South Korea imposes first direct fuel price cap since 1997 liberalization; export limits apply
South Korea’s government announced a new price ceiling for fuel, the first direct market intervention since oil-price liberalization began in 1997. Deputy Prime Minister and Finance Minister Koo Yoon-cheol said the maximum price regime takes effect at midnight on the 13th.
For the first two weeks, the cap sets wholesale ceiling prices at 1,724 won per liter for gasoline, 1,713 won for diesel, and 1,320 won for kerosene. These caps apply to prices supplied by refiners, not directly to retail pump prices.
As of December 12, the average post‑tax wholesale prices from Korea’s four refining firms stood at about 1,830 won for gasoline, 1,930 won for diesel, and 1,730 won for kerosene. By comparison, the ceiling prices are about 100 won lower for gasoline, around 200 won lower for diesel, and roughly 400 won lower for kerosene.

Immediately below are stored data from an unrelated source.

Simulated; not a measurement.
{"formula": "Ba3PdIn2", "space_group": "C2/c", "property": "Bader charges", "method": {"name": "r²SCAN, with Bader's analysis of the density", "program": "our DFT code", "known_error": "In our tests on over 100 crystals, our DFT code's and VASP's mean charges of an element differed by 0.01 e in the median, and by about 0.3 e at most, in perchlorates, where our DFT code's match a calculation with all the electrons."}, "notes": ["A Bader charge is not an oxidation state: in a salt it's usually smaller, and in an alloy it also counts how the atoms share the space.", "Our own script averages the atoms' charges, and gives any maximum of the density on a bond between two like atoms of a non-metal or metalloid to those atoms.", "Electrons between the atoms, as in an electride, count as an atom's unless the density has a maximum there."], "values": {"mean_charges_e": {"Ba": 1.11, "Pd": -1.31, "In": -1.01}, "mean_basin_volumes_Å3": {"Ba": 34.2, "Pd": 37.5, "In": 44.1}}, "structure": {"cell": {"a": 11.308, "b": 11.553, "c": 7.345, "beta": 107.81}, "sites": [["Ba", "4e", 0, 0.0834, 0.25], ["Ba", "8f", 0.1563, 0.3856, 0.0556], ["Pd", "4e", 0, 0.8005, 0.25], ["In", "8f", 0.164, 0.3004, 0.5827]], "relaxed_in": "r²SCAN", "starting_structure": "a calculated one from the Alexandria database"}, "ground_state": {"method": "r²SCAN", "program": "our DFT code", "energy_above_hull_meV_per_atom": 42, "magnetic_order": "none"}, "run_times": {"this_property": ["Our DFT code, r²SCAN single point with Bader charges (12 atoms, 245 k-points): 28 s on 16 vCPUs (AMD EPYC)."]}}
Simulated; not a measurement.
{"material": "amorphous Lu₀.₈Ti₀.₂O₁.₆ on Si", "family": "amorphous insulators on silicon, germanium and other cubic channels", "design": {"channel": "Si", "host": "Lu", "guest": "Ti", "share": 0.2, "nitrogen": 0}, "what": "one periodic stack of amorphous Lu₀.₈Ti₀.₂O₁.₆ and Si(001), with two interfaces", "formula": "Lu36Ti9O88Si88", "method": "A stack is periodic, with two abrupt interfaces on Si(001), and has no native oxide, interlayer, hydrogen or fixed charge. The insulator has just enough extra anions to take the electrons of the faces' cut bonds. The insulator was melted and quenched between the faces by the learned potential PET-MAD, with every mass set to 25 u, under restraints that keep the channel whole, its back bonds free of anions, the anions apart and the film unpolarised. Then r²SCAN relaxed it for up to about eight steps at one k-point, with the channel's inner planes held, and lined up the two sides by the potentials at their atoms. The insulator's edges are medians over 6 cells of the glass alone, which PET-MAD quenched and r²SCAN relaxed. They are from PBE0 with 1/ε∞ of exact exchange, in one snapshot of PET-MAD's zero-point and 300 K vibrations. The channel's edges are HSE06's at r²SCAN's lattice, with the valence edge raised as spin–orbit coupling raises r²SCAN's. The code is our DFT code, but for the channel's lattice and spin–orbit shift and the glass's ε∞, which are VASP's.", "check_against_measurements": {"summary": "This method failed its check, against internal photoemission from one group on 12 channels and photoemission from seven groups on silicon. Between channels, a change in the insulator's conduction edge over the channel's valence edge was 0.68 eV off (root mean square), where 0.5 was allowed and predicting no change gives 0.70. A change of insulator was 0.69 eV off for electrons, against 0.64, and 0.87 for holes, against 0.92. Without silica, both were about twice as far off as predicting no change. Against internal photoemission, the conduction edges of insulators other than silica lay 0.5 eV too low on silicon, on average, and 0.5 eV too high on germanium. Barriers for holes were 0.7 eV too high on average, and Al₂O₃'s and HfO₂'s on silicon 0.9 to 2.3 eV too high. Nine of the alloy channels weren't compared, SiGe among them. The channel's gap, which the barrier for electrons subtracts, is unchecked, as are the density, the permittivity and the bonds.", "properties": {}}, "caveats": ["The potential feels no long-range field, and it sets where the ions near the interface end up, and so the interface's dipole. Melting eight pairs again in r²SCAN moved their mean barriers by up to 0.7 eV, and the standard errors leave that out.", "A stack has a gap if r²SCAN gives it over 0.3 eV at its one k-point. The others are averaged in, and the mean is unsound if they are the majority.", "By our own rule, a cell is partly crystallised if its cations' strongest Bragg peak is over half a perfect crystal's. Glassy ones have 0.15 to 0.4 of it, and some lie between.", "The hybrid's gaps of these glasses can miss those of real films by about 2 eV either way. Silica's is 9.9 eV against a measured 8.9 (Afanas'ev and Stesmans, 2000)."], "against_photoemission": "This very pair wasn't compared. In the check's Lu₂O₃ on Si, the insulator's conduction edge over the channel's valence edge is 0.32 eV below one group's measured value, and the barrier for holes is 0.57 eV above what follows from that group's gap of the insulator. This design may miss by another amount.", "this_stack": {"electron_barrier_ev": 1.597, "hole_barrier_ev": 2.857, "r2scan_gap_at_one_k_point_ev": 1.013}, "mean_of_all_stacks": {"electron_barrier_ev": 1.556, "hole_barrier_ev": 2.899, "percent_with_a_gap": 90.0}, "partly_crystallised": false, "strongest_bragg_peak_of_the_cations": 0.397, "mean_atom_of_the_channel_faces": {"bonds_to_insulator_anions": 2.0, "bonds_to_insulator_cations": 0.0, "bonds_along_the_face": 0.0, "share_with_under_four_bonds": 0.0}, "largest_force_left_ev_angstrom": 0.093, "quench_ps": 14.1, "structure_from_learned_potential": {"lattice_angstrom": [[10.88, 0.0, 0.0], [0.0, 10.88, 0.0], [0.0, 0.0, 30.943]], "sites_fractional": [["Si", 0.9986, 0.9802, 0.4434], ["Si", 0.2777, 0.2924, 0.4443], ["Si", 0.9583, 0.4847, 0.4418], ["Si", 0.2765, 0.7561, 0.4371], ["Si", 0.4872, 0.9567, 0.4379], ["Si", 0.7617, 0.2604, 0.4447], ["Si", 0.4997, 0.4863, 0.444], ["Si", 0.7846, 0.7797, 0.4353], ["Si", 0.1222, 0.3829, 0.4011], ["Si", 0.3781, 0.1267, 0.4027], ["Si", 0.1343, 0.8743, 0.3964], ["Si", 0.3888, 0.6194, 0.3953], ["Si", 0.6249, 0.3665, 0.3975], ["Si", 0.8843, 0.1267, 0.4007], ["Si", 0.6321, 0.8732, 0.3911], ["Si", 0.8754, 0.6259, 0.3928], ["Si", 0.0035, 0.2519, 0.3543], ["Si", 0.2532, 0.0063, 0.3536], ["Si", 0.0063, 0.7517, 0.3515], ["Si", 0.2498, 0.5017, 0.3534], ["Si", 0.4987, 0.2456, 0.3534], ["Si", 0.7565, 0.0088, 0.3523], ["Si", 0.5037, 0.7476, 0.35], ["Si", 0.7448, 0.4979, 0.3521], ["Si", 0.125, 0.125, 0.3076], ["Si", 0.375, 0.375, 0.3076], ["Si", 0.125, 0.625, 0.3076], ["Si", 0.375, 0.875, 0.3076], ["Si", 0.625, 0.125, 0.3076], ["Si", 0.875, 0.375, 0.3076], ["Si", 0.625, 0.625, 0.3076], ["Si", 0.875, 0.875, 0.3076], ["Si", 0.0, 0.0, 0.2637], ["Si", 0.25, 0.25, 0.2637], ["Si", 0.0, 0.5, 0.2637], ["Si", 0.25, 0.75, 0.2637], ["Si", 0.5, 0.0, 0.2637], ["Si", 0.75, 0.25, 0.2637], ["Si", 0.5, 0.5, 0.2637], ["Si", 0.75, 0.75, 0.2637], ["Si", 0.125, 0.375, 0.2197], ["Si", 0.375, 0.125, 0.2197], ["Si", 0.125, 0.875, 0.2197], ["Si", 0.375, 0.625, 0.2197], ["Si", 0.625, 0.375, 0.2197], ["Si", 0.875, 0.125, 0.2197], ["Si", 0.625, 0.875, 0.2197], ["Si", 0.875, 0.625, 0.2197], ["Si", 0.0, 0.25, 0.1758], ["Si", 0.25, 0.0, 0.1758], ["Si", 0.0, 0.75, 0.1758], ["Si", 0.25, 0.5, 0.1758], ["Si", 0.5, 0.25, 0.1758], ["Si", 0.75, 0.0, 0.1758], ["Si", 0.5, 0.75, 0.1758], ["Si", 0.75, 0.5, 0.1758], ["Si", 0.125, 0.125, 0.1318], ["Si", 0.375, 0.375, 0.1318], ["Si", 0.125, 0.625, 0.1318], ["Si", 0.375, 0.875, 0.1318], ["Si", 0.625, 0.125, 0.1318], ["Si", 0.875, 0.375, 0.1318], ["Si", 0.625, 0.625, 0.1318], ["Si", 0.875, 0.875, 0.1318], ["Si", 0.9965, 0.0045, 0.0879], ["Si", 0.2513, 0.2483, 0.0894], ["Si", 0.0012, 0.4984, 0.0877], ["Si", 0.2486, 0.7504, 0.0856], ["Si", 0.4985, 0.0002, 0.0878], ["Si", 0.7501, 0.2486, 0.0854], ["Si", 0.4978, 0.4991, 0.0852], ["Si", 0.7509, 0.7475, 0.0892], ["Si", 0.1277, 0.3703, 0.0456], ["Si", 0.3682, 0.1213, 0.0444], ["Si", 0.1246, 0.8853, 0.0442], ["Si", 0.3661, 0.6214, 0.0392], ["Si", 0.6214, 0.3669, 0.0398], ["Si", 0.8722, 0.1217, 0.0402], ["Si", 0.6256, 0.8719, 0.0466], ["Si", 0.8776, 0.6255, 0.0443], ["Si", 0.0246, 0.2301, 0.0005], ["Si", 0.2301, 0.0202, 0.996], ["Si", 0.9804, 0.7825, 0.0027], ["Si", 0.2613, 0.4678, 0.9958], ["Si", 0.4678, 0.2587, 0.9985], ["Si", 0.7598, 0.9717, 0.9988], ["Si", 0.5224, 0.7292, 0.0028], ["Si", 0.7293, 0.5197, 0.001], ["O", 0.9602, 0.5571, 0.4889], ["O", 0.8247, 0.2863, 0.7744], ["Ti", 0.3544, 0.3679, 0.5347], ["Lu", 0.4605, 0.527, 0.7094], ["O", 0.7945, 0.0263, 0.7898], ["O", 0.501, 0.8865, 0.6463], ["O", 0.4506, 0.6598, 0.6569], ["O", 0.1919, 0.4847, 0.56], ["Lu", 0.5037, 0.9983, 0.9293], ["O", 0.9933, 0.5661, 0.89], ["O", 0.8611, 0.5761, 0.8053], ["O", 0.7357, 0.8361, 0.6329], ["Lu", 0.9019, 0.9615, 0.8424], ["O", 0.6088, 0.6329, 0.8703], ["Lu", 0.3695, 0.8217, 0.6973], ["O", 0.0655, 0.0248, 0.487], ["O", 0.5306, 0.3246, 0.8272], ["O", 0.2662, 0.041, 0.8679], ["O", 0.7157, 0.2202, 0.6064], ["O", 0.2647, 1.0, 0.6993], ["O", 0.7425, 0.3661, 0.8725], ["O", 0.2446, 0.2516, 0.657], ["O", 0.222, 0.7589, 0.5643], ["O", 0.8354, 0.1192, 0.8729], ["O", 0.5371, 0.1564, 0.6768], ["Lu", 0.9215, 0.1216, 0.7496], ["O", 0.1874, 0.49, 0.9504], ["Lu", 0.2269, 0.8638, 0.8868], ["O", 0.3407, 0.5548, 0.8209], ["O", 0.8324, 0.5109, 0.5794], ["O", 0.7036, 0.6943, 0.5645], ["Lu", 0.3653, 0.3762, 0.7962], ["O", 0.2035, 0.7582, 0.6469], ["O", 0.2979, 0.9594, 0.9546], ["O", 0.3752, 0.4059, 0.4623], ["O", 0.1789, 0.4877, 0.6474], ["O", 0.9828, 0.7282, 0.5771], ["O", 0.6249, 0.6232, 0.9934], ["Lu", 0.8753, 0.872, 0.6832], ["Lu", 0.104, 0.6351, 0.5278], ["O", 0.391, 0.8463, 0.4549], ["Lu", 0.1714, 0.1832, 0.8331], ["O", 0.7322, 0.7226, 0.4805], ["O", 0.1983, 0.9895, 0.5949], ["Lu", 0.9749, 0.4213, 0.7919], ["O", 0.3084, 0.6654, 0.8989], ["Ti", 0.4665, 0.7062, 0.8987], ["O", 0.2913, 0.3308, 0.8619], ["Lu", 0.8017, 0.5668, 0.7079], ["O", 0.7572, 0.7679, 0.7347], ["Lu", 0.3211, 0.6154, 0.603], ["Ti", 0.9682, 0.6737, 0.844], ["O", 0.6795, 0.0037, 0.9574], ["Lu", 0.7626, 0.5492, 0.5122], ["O", 0.4587, 0.9389, 0.7425], ["Lu", 0.6917, 0.6931, 0.803], ["O", 0.2086, 0.6835, 0.4752], ["O", 0.9715, 0.3146, 0.9608], ["Ti", 0.8354, 0.6672, 0.6046], ["Lu", 0.5698, 0.1095, 0.5278], ["O", 0.3693, 0.0216, 0.5237], ["O", 0.998, 0.9371, 0.6324], ["Lu", 0.1988, 0.097, 0.5303], ["O", 0.5788, 0.9676, 0.4792], ["Lu", 0.9001, 0.2793, 0.8969], ["Ti", 0.2872, 0.6725, 0.7811], ["Lu", 0.1094, 0.631, 0.6936], ["O", 0.7895, 0.0649, 0.688], ["Lu", 0.6886, 0.1953, 0.8227], ["O", 0.4689, 0.7385, 0.5759], ["O", 0.8457, 0.3876, 0.4581], ["Lu", 0.4076, 0.1227, 0.7273], ["Lu", 0.6319, 0.3016, 0.7206], ["O", 0.4988, 0.7787, 0.9534], ["Lu", 0.1724, 0.9474, 0.7636], ["O", 0.7065, 0.2053, 0.488], ["O", 0.5358, 0.0965, 0.8684], ["O", 0.4765, 0.1059, 0.5961], ["O", 0.0462, 0.7181, 0.9624], ["O", 0.0195, 0.9657, 0.7192], ["O", 0.0505, 0.8253, 0.86], ["Lu", 0.8728, 0.2239, 0.6486], ["O", 0.2818, 0.8262, 0.8123], ["O", 0.5356, 0.3985, 0.6617], ["Lu", 0.6536, 0.9476, 0.7506], ["O", 0.6372, 0.5032, 0.7403], ["O", 0.5744, 0.5314, 0.4868], ["Lu", 0.1623, 0.3604, 0.7113], ["O", 0.1253, 0.1265, 0.9825], ["O", 0.2605, 0.5309, 0.732], ["O", 0.1052, 0.601, 0.8152], ["O", 0.5975, 0.8623, 0.807], ["O", 0.4425, 0.8583, 0.8799], ["O", 0.0223, 0.2145, 0.6967], ["Lu", 0.3907, 0.9325, 0.5835], ["Lu", 0.4336, 0.9733, 0.8202], ["Ti", 0.5865, 0.7455, 0.6235], ["O", 0.49, 0.1878, 0.953], ["O", 0.7828, 0.5011, 0.9504], ["O", 0.609, 0.9418, 0.5648], ["O", 0.7838, 0.3772, 0.6744], ["Lu", 0.4613, 0.2763, 0.8882], ["O", 0.035, 0.3301, 0.8544], ["Lu", 0.1981, 0.5077, 0.8718], ["O", 0.9962, 0.4904, 0.7245], ["Ti", 0.1103, 0.8333, 0.6042], ["O", 0.3004, 0.1029, 0.7854], ["O", 0.1923, 0.7639, 0.7362], ["Ti", 0.161, 0.3587, 0.6061], ["Lu", 0.6367, 0.0395, 0.631], ["O", 0.2698, 0.2579, 0.5739], ["O", 0.4227, 0.4479, 0.5841], ["O", 0.3676, 0.3662, 0.9863], ["O", 0.8707, 0.8745, 0.9862], ["Lu", 0.6772, 0.4179, 0.6171], ["O", 0.6948, 0.6071, 0.6444], ["O", 0.4221, 0.3299, 0.7327], ["Lu", 0.9948, 0.5341, 0.9558], ["O", 0.9274, 0.6802, 0.6628], ["O", 0.5862, 0.1412, 0.7647], ["O", 0.5321, 0.4438, 0.9197], ["Lu", 0.1259, 0.0717, 0.6616], ["O", 0.8898, 0.8771, 0.4521], ["Ti", 0.6703, 0.4931, 0.8998], ["Lu", 0.425, 0.263, 0.6289], ["O", 0.4291, 0.6922, 0.7504], ["O", 0.2303, 0.262, 0.493], ["O", 0.0256, 0.2711, 0.6062], ["O", 0.0421, 0.0568, 0.8026], ["O", 0.8284, 0.7796, 0.8416], ["O", 0.1613, 0.3224, 0.7783], ["Lu", 0.587, 0.8004, 0.5207], ["O", 0.4833, 0.2836, 0.5278]]}, 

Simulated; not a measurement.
{"material": "amorphous Ge₁₆Se₇₅Te₉", "family": "infrared chalcogenide glasses", "design": {"base": "Se", "second": "Te", "second_percent": 9, "third": "Ge", "third_percent": 16, "fourth": null, "fourth_percent": 0}, "nominal_atomic_percent": {"Ge": 16.0, "Se": 75.0, "Te": 9.0}, "method": "One cell of this glass, which learned potentials quenched from the melt and DFT then relaxed. One cell's values scatter about the glass's. The melts were cooled under a load, which was chosen to bring six trial glasses near their measured densities. So fast a quench leaves more disorder than a real glass has, and the composition may really crystallise or unmix. VASP then calculated the cells in r²SCAN+rVV10 at one k-point, without spin. A cell counts as relaxed if no force is over 0.15 eV/Å. A learned potential proposes how the ions follow a strain or a field, and directions in which it slides are pinned. That can leave one cell's modulus a fifth too high. The moduli are Voigt's averages, an upper bound. Neighbours are counted within 0.4 Å of the sum of their covalent radii but not across four-membered rings, and their means are over the atoms. The mean bond length averages each kind of bond's median. The formation energy is from the elements' crystals and molecules, whose runs had their own cutoff and k-meshes, with no correction. The electrons' responses are plain r²SCAN's. The spectrum is of independent electrons on a finer mesh, with the empty bands raised by HSE06's shift. Tauc's line is fitted where α is 100,000 to 400,000 per cm. The index is at 1550 nm, from that spectrum alone. The index leaves out the defects' absorption, below the Tauc gap or under 0.25 eV in r²SCAN. A nearly gapless cell's index can be a fifth from the others'.", "check_against_measurements": {"summary": "Against measurements on chalcogenide films and glasses, this method's mean error, and its root-mean-square error in a change, were: density 3% low and 4% (32 cases, and 1 with no value); Young's modulus 14% low and 20% (32 cases); index 7% high and 11% (18 cases); dielectric constant κ 4% high and 24% (8 cases, and 2 with no value); Tauc gap 22% low and 29% (27 cases). Over amorphous materials of all sorts, they were 1% high and 2% for 50 bond lengths, and 1% high and 13% for 53 coordination numbers. Between like materials the Tauc gap did no better than predicting no change. There were too few cases to judge dielectric constant κ. No formation energy or thermal conductivity was compared.", "properties": {"density": {"bar": "met", "least_change_taken_as_resolved": "10%"}, "Young's modulus": {"bar": "missed, with an error in a change of 20%, against a bar of 13% and 44% for predicting no change", "least_change_taken_as_resolved": "22%"}, "refractive index": {"bar": "missed, with an error in a change of 11%, against a bar of 3.5% and 22% for predicting no change", "least_change_taken_as_resolved": "13%"}, "mean bond length": {"bar": "missed, with an error in a change of 2.7% among films, against a bar of 2% and 22% for predicting no change", "least_change_taken_as_resolved": "4%"}, "mean coordination number": {"bar": "missed, with an error in a change of 13% (15% among films), against a bar of 10% and 69% for predicting no change", "least_change_taken_as_resolved": "17%"}}, "failed": {"Tauc gap, between like materials": "an error in a change of 29%, against a bar of 9% and 24% for predicting no change"}}, "atoms_in_the_cell": {"Ge": 16, "Se": 75, "Te": 9}, "density_g_per_cm3": 4.36, "youngs_modulus_gpa": 13.585, "mean_coordination": 2.34, "mean_bond_length_angstrom": 2.41, "formation_energy_ev_per_atom": -0.054, "static_dielectric_constant": 10.434, "refractive_index": 2.686, "tauc_gap_ev": 1.357, "bulk_modulus_gpa": 11.907, "shear_modulus_gpa": 5.186, "electronic_dielectric_constant": 7.126, "hse06_gap_between_levels_at_gamma_ev": 1.417, "failures": [], "structure_from_the_learned_potential": {"cubic_cell_side_angstrom": 14.558, "positions_angstrom": {"Ge": [[8.971, 9.661, 5.699], [2.782, 5.527, 5.706], [12.627, 5.757, 1.396], [6.384, 0.183, 5.036], [1.039, 8.356, 6.865], [3.169, 13.804, 12.289], [8.043, 9.305, 12.285], [0.22, 13.49, 13.01], [12.287, 2.671, 8.042], [11.746, 12.727, 14.506], [3.753, 2.421, 4.665], [1.524, 14.16, 4.361], [7.417, 9.094, 8.756], [14.408, 6.871, 3.717], [4.108, 12.707, 6.733], [7.537, 13.966, 8.311]], "Se": [[5.268, 13.291, 8.728], [12.305, 5.47, 10.295], [13.359, 4.099, 14.42], [9.503, 7.681, 11.346], [13.895, 7.771, 1.59], [8.959, 12.617, 9.555], [3.717, 10.531, 7.621], [11.762, 6.01, 8.06], [8.355, 14.019, 6.095], [14.089, 11.433, 7.936], [4.057, 1.103, 11.075], [11.617, 3.208, 10.328], [3.031, 0.922, 3.023], [11.075, 10.22, 6.674], [10.633, 2.495, 4.8], [1.909, 3.346, 5.812], [13.63, 0.793, 7.873], [6.552, 5.287, 9.349], [7.774, 1.595, 9.269], [11.229, 13.702, 12.366], [4.949, 12.354, 12.842], [13.089, 0.568, 12.576], [1.955, 1.767, 10.29], [4.453, 4.402, 9.837], [2.193, 6.708, 3.726], [1.546, 12.309, 2.873], [3.199, 8.481, 1.043], [7.009, 1.375, 3.075], [1.803, 8.977, 12.322], [9.741, 8.741, 9.264], [13.615, 0.82, 1.934], [13.625, 8.138, 5.556], [1.137, 5.22, 11.206], [7.961, 9.103, 2.309], [13.853, 11.697, 14.26], [8.438, 7.368, 5.682], [8.182, 14.097, 2.167], [5.952, 8.623, 3.364], [0.228, 10.739, 3.988], [0.286, 9.39, 8.855], [3.936, 8.927, 13.426], [7.686, 0.557, 11.432], [5.156, 12.718, 4.618], [4.296, 10.023, 2.415], [5.999, 4.808, 0.232], [6.102, 14.026, 13.987], [9.409, 4.286, 3.971], [6.97, 8.103, 14.066], [2.789, 8.079, 10.4], [11.601, 12.064, 5.283], [7.258, 2.437, 12.79], [0.714, 3.568, 1.211], [4.928, 4.11, 3.496], [10.079, 11.079, 0.393], [6.771, 6.008, 12.896], [7.179, 10.573, 6.95], [2.057, 13.915, 6.663], [1.439, 12.648, 11.156], [1.948, 0.066, 14.162], [5.169, 1.649, 6.409], [1.906, 6.337, 7.732], [2.397, 5.048, 0.577], [10.106, 2.357, 7.095], [6.463, 12.736, 1.422], [10.393, 6.337, 0.816], [13.059, 4.891, 3.611], [6.436, 10.035, 10.716], [8.939, 10.806, 3.616], [5.162, 5.508, 5.432], [12.518, 11.049, 3.375], [11.483, 14.452, 1.59], [2.849, 9.421, 5.733], [1.039, 3.046, 12.051], [8.768, 11.445, 13.007], [13.377, 4.564, 7.155]], "Te": [[10.429, 4.835, 13.302], [3.587, 5.915, 11.76], [3.996, 3.48, 13.859], [9.397, 2.476, 14.226], [10.66, 6.433, 4.675], [13.715, 0.687, 4.556], [12.634, 12.049, 10.012], [11.201, 13.962, 8.653], [5.648, 7.303, 8.052]]}}, "structure_relaxed_by_dft": {"cubic_cell_side_angstrom": 14.637, "positions_angstrom": {"Ge": [[9.08, 9.672, 5.747], [2.826, 5.583, 5.734], [12.781, 5.732, 1.413], [6.36, 0.219, 5.081], [1.094, 8.449, 6.905], [3.12, 13.924, 12.409], [8.075, 9.335, 12.353], [0.15, 13.554, 13.097], [12.376, 2.674, 8.012], [11.702, 12.825, 14.554], [3.726, 2.432, 4.707], [1.478, 14.222, 4.42], [7.508, 9.163, 8.836], [14.536, 6.904, 3.757], [4.123, 12.79, 6.755], [7.546, 14.066, 8.339]], "Se": [[5.287, 13.369, 8.751], [12.387, 5.411, 10.323], [13.598, 4.008, 14.609], [9.487, 7.67, 11.407], [14.016, 7.774, 1.612], [8.954, 12.731, 9.617], [3.802, 10.6, 7.615], [11.942, 6.058, 8.108], [8.354, 14.138, 6.114], [14.128, 11.467, 7.916], [3.963, 1.152, 11.166], [11.592, 3.182, 10.268], [2.963, 0.935, 3.077], [11.188, 10.239, 6.707], [10.685, 2.54, 4.743], [1.914, 3.408, 5.875], [13.702, 0.764, 7.888], [6.584, 5.377, 9.603], [7.712, 1.636, 9.281], [11.232, 13.748, 12.386], [4.911, 12.473, 12.947], [13.103, 0.536, 12.568], [1.865, 1.71, 10.27], [4.501, 4.398, 9.901], [2.243, 6.758, 3.742], [1.511, 12.41, 2.889], [3.381, 8.422, 0.939], [6.967, 1.375, 3.092], [1.899, 8.922, 12.482], [9.82, 8.822, 9.382], [13.623, 0.808, 1.983], [13.747, 8.191, 5.592], [1.007, 5.196, 10.993], [7.993, 9.114, 2.423], [13.829, 11.791, 14.362], [8.577, 7.378, 5.754], [8.139, 14.133, 2.23], [5.933, 8.675, 3.439], [0.209, 10.815, 4.004], [0.357, 9.493, 8.911], [4.155, 8.956, 13.41], [7.661, 0.621, 11.46], [5.143, 12.82, 4.63], [4.289, 10.004, 2.394], [6.269, 4.852, 0.505], [6.155, 14.156, 14.005], [9.515, 4.377, 3.948], [6.989, 8.212, 14.177], [2.67, 8.168, 10.426], [11.682, 12.119, 5.358], [7.288, 2.537, 12.815], [0.889, 3.675, 1.349], [4.899, 4.123, 3.519], [9.939, 11.289, 0.443], [6.979, 6.006, 13.196], [7.266, 10.587, 6.979], [2.03, 13.938, 6.711], [1.433, 12.698, 11.278], [1.85, 0.116, 14.251], [5.142, 1.684, 6.468], [1.975, 6.43, 7.768], [2.422, 5.111, 0.324], [10.19, 2.437, 7.054], [6.427, 12.846, 1.366], [10.565, 6.258, 0.729], [13.199, 4.909, 3.654], [6.487, 10.119, 10.767], [8.928, 10.857, 3.682], [5.204, 5.505, 5.465], [12.57, 11.147, 3.417], [11.496, 14.561, 1.573], [2.888, 9.514, 5.734], [0.866, 3.066, 11.917], [8.71, 11.515, 13.067], [13.516, 4.573, 7.177]], "Te": [[10.675, 4.655, 13.369], [3.421, 5.922, 11.712], [4.316, 3.535, 14.196], [9.439, 2.378, 14.22], [10.821, 6.46, 4.73], [13.749, 0.671, 4.605], [12.698, 12.108, 10.028], [11.255, 14.023, 8.702], [5.816, 7.31, 8.116]]}}, "run_times": ["melt and quench on a learned NEP in LAMMPS, and an anneal on PET-MAD-S 1.6, 6 runs (100 atoms): 1,077 to 1,270 s each on 4 vCPUs (AMD EPYC).", "r²SCAN+rVV10 relaxation in VASP, 6 runs (100 atoms): 763 to 1,814 s each on 16 vCPUs (AMD EPYC).", "r²SCAN response to a field in VASP, 4 runs (100 atoms): 1,074 to 2,493 s each on 16 vCPUs (AMD EPYC, Intel Xeon).", "r²SCAN+rVV10 force constants in VASP, 3 runs (100 atoms): 418 to 681 s each on 16 vCPUs (AMD EPYC, Intel Xeon).", "r²SCAN+rVV10 elastic constants in VASP, 6 runs (100 atoms): 779 to 1,997 s each on 16 vCPUs (AMD EPYC, Intel Xeon).", "HSE06 levels in VASP, 4 runs (100 atoms): 162 to 268 s each on 16 vCPUs (AMD EPYC).", "r²SCAN optical spectrum in VASP, 4 runs (100 atoms): 492 to 1,013 s each on 16 vCPUs (AMD EPYC, Intel Xeon).", "r²SCAN+rVV10 force constants in VASP, with no result: 333 s on 16 vCPUs (AMD EPYC)."]}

Retail prices are expected to reflect the wholesale adjustments after a short lag—about two to three days—depending on how quickly gas stations liquidate existing stock. Officials said consumer prices would follow wholesale movements once refinery pricing is adjusted.
The government said the ceiling reflects a two-step process: it bases the ceiling on pre-crisis wholesale prices from late February, then applies the recent two-week average fluctuation of the Singapore International Oil Products Price index, adding applicable taxes. The plan is to recalibrate the ceiling every two weeks to capture international price movements.
To safeguard domestic supply, Seoul will limit refiners’ exports to levels not exceeding the previous year’s totals and require monthly domestic outbound shipments to stay at or above 90% of the prior year’s volume. If refiners incur losses, they will be compensated through a quarterly process overseen by a “Highest Price Settlement Committee,” though no end date for the program has been set.
Critics warn about several risks: the compensation timeline could take at least three months, creating liquidity pressures for refiners; enforcement criteria for monitoring price hikes at the retail level remain unclear, and the plan to flag top 30 stations with steep price rises could spur a “watch list” dynamic rather than genuine price competition.
For U.S. readers, the policy underscores how South Korea, a major energy importer and a key ally in Asia, is using targeted price controls to cushion households from inflation and stabilize markets in the face of volatile oil prices. The approach—coupled with export constraints and a Singapore-price benchmark—illustrates how Korea’s energy-security toolkit can influence regional supply chains and global oil product pricing, with potential indirect effects on multinational suppliers and trade policies in the region.